The party members who still see value in human decency and honor need to unite behind a single ticket and instill a new leader who will seek to end the war as soon as possible.
Hopefully we have not yet dealt a fatal blow to socialism. Hopefully the people of the world will forgive us for this horrific crime. We have forgotten that socialism is peace, brotherhood and freedom. You can not force socialism on the world!
Exactly Comrade. Trotsky is using the faith of the people in the party to mislead them, someone needs to let them see they are just pieces in Trotsky's grand game. The first duty of any socialist should be too understand the war, too strip down the layers of propaganda and see it for what it really is, worker against worker. Just as our fellows living under capitalist rule need to rise up against their oppressors so do the honourable soldiers of our armies need to rise up against Trotsky. Show the world it is here in the VSVR that each and every man is willing to make a stand for himself, for freedom, for true ideologiesof socialism. We have came too far, too far I say, to throw it all away for some petty dictator hiding behind the mask of socialism.

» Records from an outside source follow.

Simulation summary

According to r2SCAN on r2SCAN+rVV10 geometries, a C atom (in C3H10HfNO2; bonded to 3 H and C) of the adsorbed product of the step O-Hf(NEtMe)2(OH)* + H2O → O-Hf(NEtMe)(OH)2* + HNEtMe (earlier: Hf(NEtMe)4 binds at O-H and loses NEtMe as HNEtMe, then H2O replaces the grafted group's NEtMe with OH, releasing HNEtMe) on α-cristobalite SiO2(101) with 4.9 single silanols per nm² (coverage 0.61 per nm²) (remark: the product may have lower forms) has a ground-state q_Bader(C) of 0.04 e, a Bader charge on core-ionised C, counting the hole's positive charge of -1.08 e and a screening electrons gained by the adsorbate with the core hole (Bader count, which overstates charge transfer) of 0.07.

According to r2SCAN on r2SCAN+rVV10 geometries, a C atom (in CO; bonded to O, and to Ru of the surface) of reacted COS (split into CO (on Ru) and S (on Ru)) on bare (0001)-oriented ruthenium surface (coverage 0.99 × 10¹⁴ cm⁻²) (remark: other products may be lower) has a ground-state q_Bader(C) of 0.89 e, a Bader charge on core-ionised C, counting the hole's positive charge of 0.23 e and a screening electrons gained by the adsorbate with the core hole (Bader count, which overstates charge transfer) of 1.07.

At the r2SCAN on r2SCAN+rVV10 geometries level, a C atom (in C2H5Zn; bonded to 2 H, C and Zn) of the adsorbed product of the step ZnEt2 → ZnEt* + Et* on bare (110)-oriented molybdenum surface (coverage 0.89 × 10¹⁴ cm⁻²) (remark: the product may have lower forms) shows a ground-state q_Bader(C) of -0.30 e.

At the r2SCAN on r2SCAN+rVV10 geometries level, a C atom (in C2H5Zn; bonded to 3 H and C) of reacted ZnEt2 (split into C2H5Zn (on O) and C2H5 (on Al)) on amorphous Al2O3 with 7.2 OH groups/nm² (coverage 0.45 × 10¹⁴ cm⁻²) (remark: one small patch, and a learned potential made the glass; the surface is metastable, as it has a lower form; other products may be lower) shows a ground-state q_Bader(C) of 0.02 e, a Bader charge on core-ionised C, counting the hole's positive charge of -1.08 e and a screening electrons gained by the adsorbate with the core hole (Bader count, which overstates charge transfer) of 0.12.

At the r2SCAN on r2SCAN+rVV10 geometries level, a C atom (bonded to 3 H and Si; one of 6 alike) of intact adsorbed SiMe3(NHSiMe3) on bare Si(100), with buckled dimers (p(2×2)) (coverage 0.85 per nm²) (remark: at best metastable, as a reacted form is lower) shows a ground-state q_Bader(C) of -0.79 e, a Bader charge on core-ionised C, counting the hole's positive charge of -1.44 e, a screening electrons gained by the adsorbate with the core hole (Bader count, which overstates charge transfer) of 0.12 and a range (max − min) of C 1s shifts over like atoms in the initial-state approximation of 0.25 eV.

At the r2SCAN on r2SCAN+rVV10 geometries level, a C atom (bonded to 2 H, C and Ga; one of 3 alike) of intact adsorbed GaEt3 on Si3N4 (amorphous, 4.3 NH2 + 4.3 NH per nm²) (coverage 0.86 × 10¹⁴ cm⁻²) (remark: one small patch, and a learned potential made the glass; the surface is metastable, as it has a lower form) shows a ground-state q_Bader(C) of -0.35 e, a Bader charge on core-ionised C, counting the hole's positive charge of -1.18 e, a screening electrons gained by the adsorbate with the core hole (Bader count, which overstates charge transfer) of 0.11 and a range (max − min) of C 1s shifts over like atoms in the initial-state approximation of 0.22 eV.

War will only instill fear of us, when we need to be respected, admired, by each and every Proletariat in each and every country. How will this war achieve anyhting but loathing for the regime we will force upon them? Thoughout history we have seen countrys utterely beaten back, only to rise up from the ashes and throw off the chains of their oppressors. It does not matter what political beleifs their new rulers have all that matters is it was forced upon them. If I was a citizen of Russia, as I am of the VSVR then I would never, NEVER, lay down my arms. People don't fight for what is right but hwat is theirs. They need to come to us. We can not force it upon them, heed me comrades before it is too late.
Too qutoe from a great man
"“In my opinion we cannot promise positively to share the government’s war enthusiasm every time we are convinced that the country is threatened by attack. Bebel thinks we are much further advanced than we were in 1870 and that we are now able to decide in every instance whether the war which threatens is really one of aggression or not. I should not like to take this responsibility pon myself. I should not like to undertake to guarantee that we could make a correct decision in every instance, that we shall always know whether a overnment is deceiving us, or whether it is not actually representing the interests of the nation against a war of attack ... Yesterday it was the German government that took the aggressive, tomorrow it will be the French government, and we cannot know if the day after it may not be the English government. The governments are constantly asking turns. As a matter of fact what we are concerned with in case of war is not a national but an international question. For a war between great powers will become a world war and will affect the whole of Europe, not two countries alone. Some day the German government might make the German proletariat believe they were being attacked; the French government might do the same with its subjects, and then we should have a war in which the French and German workingmen would follow their respective governments with equal enthusiasm, and murder each other and cut each other’s throats. Such a contingency must be avoided, and it will be avoided if we do not adopt the criterion of the aggressive or defensive war, but that of the interests of the proletariat, which at the same time are international interests ... Fortunately, it is a misconception to assume that the German Social Democracy in case of war would want to judge by national and not by international considerations, and felt itself to be first a German and then a proletarian party."
"Even if the aim of this war against the external enemy is a national function, that does not mean that it is a function which conforms to the interests, welfare and will of the peoples ruled and exploited by capitalism. The proletariat of the whole world can expect no advantage from the policy which makes it necessary that militarism against the external enemy should exist; indeed, its interests are in the sharpest contradiction to militarism, which directly or indirectly serves the ruling classes of capitalism in their exploitation. It is a policy whose function is more or less skilfully to pave the way into the world for the disordered chaotic production and senseless murderous competition of capitalism, in the process of which it tramples underfoot all civilized duties towards the less developed peoples. And actually it attains nothing, except for the fact that it insanely endangers the whole framework of our civilization by bringing into existence the threat of world war."